As a licensed fintech platform, Du Xiaoman has recently been mired in complaints, with issues such as illegal lending, aggressive collection, hidden fees, payment penalties, and data leaks occurring one after another. User rights protection remains a high-profile issue.
In an environment where regulatory scrutiny is tightening and compliance has become the lifeline of the financial industry, Du Xiaoman urgently needs to address its compliance shortcomings, fill key management gaps, and quickly establish a “Chief Compliance Officer” to strengthen its compliance foundation and repair user trust.
Frequent Compliance Issues at Du Xiaoman
The core of fintech is risk control and compliance, yet Du Xiaoman’s recent operations run counter to compliance requirements.
Financial commentary sources have noted that through third-party complaint platforms, regulatory fines, and reports by authoritative media, Du Xiaoman faces compliance risks in five key areas: lending, collection, pricing, payments, and information security. Complaints have been rising steadily, making it a major hotspot for customer grievances.
In lending, Du Xiaoman repeatedly crosses regulatory red lines, especially regarding campus loans. The government explicitly bans financial institutions from issuing internet consumer loans to full-time students. Although the platform’s agreements include non-student commitments, they rely solely on user declarations without effective verification mechanisms like academic status checks or identity screening, leading to ongoing illegal lending practices. According to public reports from Shanxi Daily, a graduate student, Xiao Zhu, borrowed over 60,000 yuan from Du Xiaoman during her studies, falling into a debt cycle and even abandoning her further education. Complaints from students on platforms like Black Cat Complaint and 12315 are high, and the platform’s lending to those without repayment ability violates regulatory rules and increases financial risks.
Collection management is another major complaint area, with numerous violations. Third-party collection agencies hired by Du Xiaoman frequently engage in high-frequency calls, abusive threats, unauthorized disclosure of debt information, and impersonation of regulatory authorities to pressure borrowers—behaviors that constitute soft violence. They even harass vulnerable groups like the elderly and pregnant women, severely disrupting users’ lives. A trending topic on social media highlighted a case where a celebrity was mistakenly listed as an emergency contact and faced persistent collection efforts, exposing loopholes in collection compliance. Despite multiple regulatory guidelines, the platform’s oversight of outsourced teams remains inadequate.

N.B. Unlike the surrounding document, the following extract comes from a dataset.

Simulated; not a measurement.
{"formula": "Rh2ZnSi", "space_group": "Fm-3m", "property": "plasma frequency and Fermi velocity", "method": {"name": "r²SCAN", "program": "The DFT code and BoltzTraP2 26.3.1", "known_error": "In our tests on 28 metals, its plasma frequencies missed the measured ones by 13% in the median and were mostly too high, most of all in the magnets Fe and FeSn, at 1.7 and 2.6 times the measured."}, "notes": ["BoltzTraP2 interpolated the bands from 145 irreducible k-points. The sums over the Fermi surface are at 300 K, without spin–orbit coupling. The plasma frequency is Drude's, unscreened. All electrons are taken to have one mean free path λ, which isn't calculated. Correlations that make electrons heavier are left out."], "values": {"plasma_frequency_eV": 5.28, "rms_fermi_velocity_1e5_m_per_s": 6.63, "resistivity_times_mean_free_path_1e-16_ohm_m2": 14.3}, "structure": {"cell": {"a": 5.893}, "sites": [["Rh", "8c", 0.25, 0.25, 0.25], ["Zn", "4a", 0, 0, 0], ["Si", "4b", 0.5, 0.5, 0.5]], "relaxed_in": "r²SCAN", "starting_structure": "a calculated one from the Materials Project"}, "ground_state": {"method": "r²SCAN", "program": "dft", "energy_above_hull_meV_per_atom": 38, "magnetic_order": "none"}, "notes_on_the_results": {"notes": ["On their own k-mesh, these sums have 0.31 states per eV and atom at the Fermi level.", "The remaining notes are on the crystal's structure and ground state.", "Another structure of this formula, one from OQMD in space group P4/mmm, lies 23 meV per atom below the crystal."]}, "run_times": {"this_property": ["r²SCAN single point with band energies, 3 runs (4 atoms, 1,024 k-points): from 6 s (bands at 145 k-points) to 12 s (bands at 320 k-points) on 4 vCPUs (AMD EPYC), summing to 25 s.", "BoltzTraP2, band interpolation and Boltzmann transport, 2 runs (4 atoms, 5 bands): 11 s (56 irreducible k-points) and 11 s (145 irreducible k-points) on 4 vCPUs (AMD EPYC).", "Together these used 3.1 vCPU-minutes."]}}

Pricing and fee transparency issues also cause widespread user protests. The platform promotes low-interest loans but the actual annualized rates far exceed advertised figures, with some products approaching the legal cap of 24%. Forced bundling of memberships, insurance, and other services, undisclosed charges, non-refundable fees for failed loans, and unreasonable early repayment penalties are common. Fee and interest calculations are often unclear. Data shows that in 2025, over 38,000 complaints related to Du Xiaoman were filed, with more than 40% concerning fees and interest disputes. Low resolution rates further escalate user conflicts.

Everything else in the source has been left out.